AC vs. Heat Pump
Bay Area homeowners are often faced with the difficulty of choosing between a conventional AC and a heat pump. While both these systems work along the same lines when it comes to cooling, there are some glaring differences as well.
Heat pumps and central AC units are considered to be HVAC systems since they essentially pump or transfer heat to condition the inside temperature.
Difference in Operating Parts
A major difference in heat pumps and air conditioning units is the way they function. Heat pumps have the ability to reverse the flow of air direction and transfer and raise indoor temperatures by transferring heat from outside. They do this by making use of a reversing valve which is built into the compressor.
On the other hand, a conventional air conditioning system needs to rely on the heat strips that form part of the air handler to distribute or produce warm air.
Most central air conditioners cost 5% less than the cost of heat pump systems. This means you would have to pay more for installing a heat pump as well.

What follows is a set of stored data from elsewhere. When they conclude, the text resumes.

Calculated properties

Calculations on scandium aluminate [R3c, no. 161] with PBE yield a C13 of 90.18 GPa, a C33 of 250.1 GPa, a C44 of 95.58 GPa, a Poisson's ratio (Voigt–Reuss–Hill average) of 0.268, a longitudinal wave velocity of the polycrystalline aggregate of 8.844 km s⁻¹ and a vt (polycrystal) of 4.979 km s⁻¹. In experiments on ScAlO3 (Pnma), the longitudinal speed of sound is 9.25 km/s (polycrystal, bulk density 4.15 g/cm3) and the transverse speed of sound is 4.86 km/s (polycrystal, bulk density 4.15 g/cm3). With PBEsol, we obtain for ZrTiCN [P4/mmm, no. 123] a C13 of 112.0 GPa, a C33 of 610.9 GPa, a C44 of 173.3 GPa, a Poisson's ratio (Voigt–Reuss–Hill average) of 0.209, a longitudinal wave velocity of the polycrystalline aggregate of 9.049 km s⁻¹ and a vt (polycrystal) of 5.491 km s⁻¹. When ZrTiCN (alloy, Fm-3m) is measured, the Poisson's ratio is 0.21 (sound velocity). Calculations on Sb2STe2 [R3m, no. 160] with PBE+D3(BJ) yield a C13 of 27.80 GPa, a C33 of 50.10 GPa and a C44 of 35.95 GPa. With PBE, we obtain for CuOsZr2 [P4/mmm, no. 123] a C13 of 117.4 GPa, a C33 of 195.3 GPa, a C44 of 60.93 GPa, a Poisson's ratio (Voigt–Reuss–Hill average) of 0.332, a longitudinal wave velocity of the polycrystalline aggregate of 4.750 km s⁻¹ and a vt (polycrystal) of 2.383 km s⁻¹. With PBEsol, we obtain for Bi2NiPd [P-3m1, no. 164] a C13 of 86.16 GPa, a C33 of 136.2 GPa and a C44 of 49.61 GPa. With PBE, we obtain for LaCaNaI6 [P312, no. 149] a C13 of 12.77 GPa, a C33 of 23.49 GPa and a C44 of 9.40 GPa. Calculations on ordered In0.4Ga0.6P [R3m, no. 160] with PBEsol yield a C13 of 39.78 GPa, a C33 of 155.7 GPa and a C44 of 36.44 GPa. Calculations on GaCo3Fe2 [P4/mmm, no. 123] with PBEsol yield a C13 of 168.5 GPa, a C33 of 293.7 GPa, a C44 of 139.6 GPa and a largest single-site spin moment (m_max) of 2.748 μ_B. Calculations on sodium tetraselenophosphate [P-421c, no. 114] with PBE yield a C13 of 13.63 GPa, a C33 of 32.51 GPa and a C44 of 5.60 GPa. With PBE+D3, we obtain for Mg2CdHg2S5 [I-4m2] a C13 of 54.14 GPa, a C33 of 64.67 GPa, a C44 of 21.49 GPa, a Poisson's ratio (Voigt–Reuss–Hill average) of 0.389, a longitudinal wave velocity of the polycrystalline aggregate of 4.005 km s⁻¹ and a vt (polycrystal) of 1.710 km s⁻¹. With r2SCAN, we obtain for ordered Sc0.5In0.5N [P3m1, no. 156] a C13 of 107.8 GPa, a C33 of 164.9 GPa and a C44 of 53.33 GPa. With PBEsol, we obtain for InScYN3 [I4mm, no. 107] a C13 of 122.4 GPa, a C33 of 271.0 GPa, a C44 of 114.6 GPa, a Poisson's ratio (Voigt–Reuss–Hill average) of 0.245, a longitudinal wave velocity of the polycrystalline aggregate of 7.160 km s⁻¹ and a vt (polycrystal) of 4.161 km s⁻¹.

At the DFT-PBE level, the (110) surface of CoCuAl in F-43m (7.7 Å film) shows a net moment of 0.5 μB per atom.
At the DFT-PBEsol level, a (010)-oriented surface of FeLa2O2S2 in C2/m (film thickness 3.9 Å) shows a net moment of 0.6 μB per atom.
At the HSE03 level, a (001)-oriented surface of MnBa2O3 in C2/c (film thickness 19.0 Å) (remark: not the ground state) shows a net moment of 0.8 μB per atom.
According to DFT-PBEsol, a film, in (100) orientation, of manganese aluminum germanide (roughly 8 Å in thickness, outermost Mn sites occupied by Hf) has a net moment of 0.4 μB per atom.
At the PW91 level, elpasolite CrKRb2F6 shows a net moment of 0.3 μB per atom.
According to DFT-HSE06, a sheet of CoNiBr4 in C2/m (2 layers) has a net moment of 0.8 μB per atom.
At the DFT (LDA) level, a film, in (001) orientation, of tricobalt tetraselenide (~11 Å thick) (remark: doubtful) shows a net moment of 0.0 μB per atom.
At the DFT-r2SCAN level, TaTi3 in Fm-3m shows a net moment of 0.4 μB per atom.
According to HSEsol, a (100)-oriented surface of FeSr2O3Cl in P4/nmm (film thickness 3.9 Å) (remark: not the ground state) has a net moment of 0.7 μB per atom.
At the DFT-PBEsol level, a (001)-oriented surface of orthorhombic chromium monoboride (film thickness 14.5 Å) shows a net moment of 0.1 μB per atom.
At the DFT-r2SCAN level, MnSO4 in Cmcm shows a net moment of 0.8 μB per atom.
At the DFT-PBEsol level, a (110)-oriented surface of Co3La2 in Cmce (film thickness 4.3 Å) shows a net moment of 0.5 μB per atom.
According to DFT-PBEsol, a (110)-oriented surface of CoMn in Pm-3m (film thickness 7.9 Å) has a net moment of 2.0 μB per atom.
According to DFT-PBE, the (001) surface of Mn2AlSb in P21 (4.9 Å film) has a net moment of 1.5 μB per atom.
According to DFT-PBE, a (110)-oriented surface of PtVSi in F-43m (film thickness 4.1 Å) has a net moment of 0.3 μB per atom.
At the DFT-PBEsol level, a (001)-oriented surface of beta-iron monoboride in Pnma (film thickness 4.0 Å) shows a net moment of 1.0 μB per atom.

Heat pumps have comparatively shorter lives since they run year round to both cool and heat the inside temperature.
This can result in higher service prices where heat pumps are concerned since HVAC contractors would take into account year-round maintenance.
It is not enough to simply rely on the cost of a new air conditioning unit or a heat pump while comparing the two. Other factors that are specific to your property may cause additional wear and tear and lead to one becoming more expensive in the long run.

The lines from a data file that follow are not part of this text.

DFT results

| Formula | Case | Method | Remark | Result |
|---|---|---|---|---|
| polar o-phase (Pca21) Hf0.5Zr0.5O2 (010) film with 2 layers of metal ions and vacuum on both sides | polar axis along c, alternating Hf and Zr planes, clean surfaces | HSE06 on r²SCAN+rVV10 geometries | not checked against measurements; the film left that phase as it relaxed, and what it became depends on the search; the k-mesh can miss a band edge | two-surface average ionization energy (IE) 8.42 eV; E_vac − E_CBM averaged over both faces 3.36 eV; computed bandgap energy (counting any surface states) 5.1 eV |
| polar o-phase (Pca21) HfO2 (111) film with 5 layers of metal ions and vacuum on both sides | polar axis [001], HCl-covered surfaces (1 HCl/45 Å² each) | one-shot HSE06 on r²SCAN+rVV10 orbitals and geometries | this method missed its lab check; sensitive to the arrangement of H; the k-mesh can miss a band edge | ionization energy (IE) from the bulk VBM at the face with positive polarization charge 7.62 eV; IP (bulk VBM, P⁻ surface) 9.98 eV |
| polar o-phase (Pca21) ZrO2 (110) film with 8 layers of metal ions and vacuum on both sides | polar axis along c, 3 O replaced by NH on each surface per 37 Å² cell | HSE06 on r²SCAN+rVV10 geometries | this method missed its lab check; sensitive to the arrangement of H; the k-mesh can miss a band edge | bulk-referenced IP of the surface with the higher vacuum energy 6.75 eV; bulk-referenced ionization potential on the side with the lower vacuum level 6.23 eV |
Formula; Space group; System; Functional; Remark; Result; observed
Ta3TiC4; Pm-3m; Mn substituting for Ti, 1 in 4; DFT-PBE; -; substitution energy 3.1 eV; -
In3AlAs4; R3m; neutral As-on-In antisite (site 3 of 3), 32-atom cell, from the pure elements; DFT-PBEsol; -; formation energy 1.5 eV; -
lutetium(III) fluoride; P3̄m1; (112̄0) surface, 5.8 Å slab; DFT-PBEsol; -; ionization potential 7.5 eV; -
iron monosilicide; -; slab cut parallel to the (101̄0) plane, roughly 7 angstroms thick; DFT-PBE; -; "density of states within about 0.2 eV of the Fermi level 0.903 states/eV per atom; spin polarisation near the Fermi level -29.93 %; largest spin moment on one atom 1.090 μB"; -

How Does an AC vs. Heat Pump Work?
Conventional air conditioners and heat pumps may differ in their operating parts, but they do rely on the same principle to achieve inside air conditioning. A compressor is utilized by both systems to effectively compress refrigerant inside the system. Gas is compressed inside the compressor which causes temperatures to increase significantly.
This gas is allowed to flow through the condensing coil where it is cooled down to an ambient temperature. The gas expands as it enters the evaporator coil causing temperature in the coil to rapidly drop and cool. A blower or a fan assembly within the handler draws this cooled air from evaporator coil to condition the interior air.
A major difference in the two systems is that the process can be reversed in a heat pump with a simple switch that causes condenser and evaporator coils to raise the inside temperatures.
How to Choose the Best Option?
Several factors come into play when choosing between a heat pump and a conventional central air conditioner. The most notable factor is climate. Most top brands of central AC offer the option to install heat pumps.
Areas that are subjected to temperatures of 40-degrees or lower for a few months in a year are not ideal for the installation of heat pumps. This is because heat pumps needs to work extra hard as the temperature drops to maintain a comfortable inside environment. This causes more energy to be used which will lead to your utility bills skyrocketing.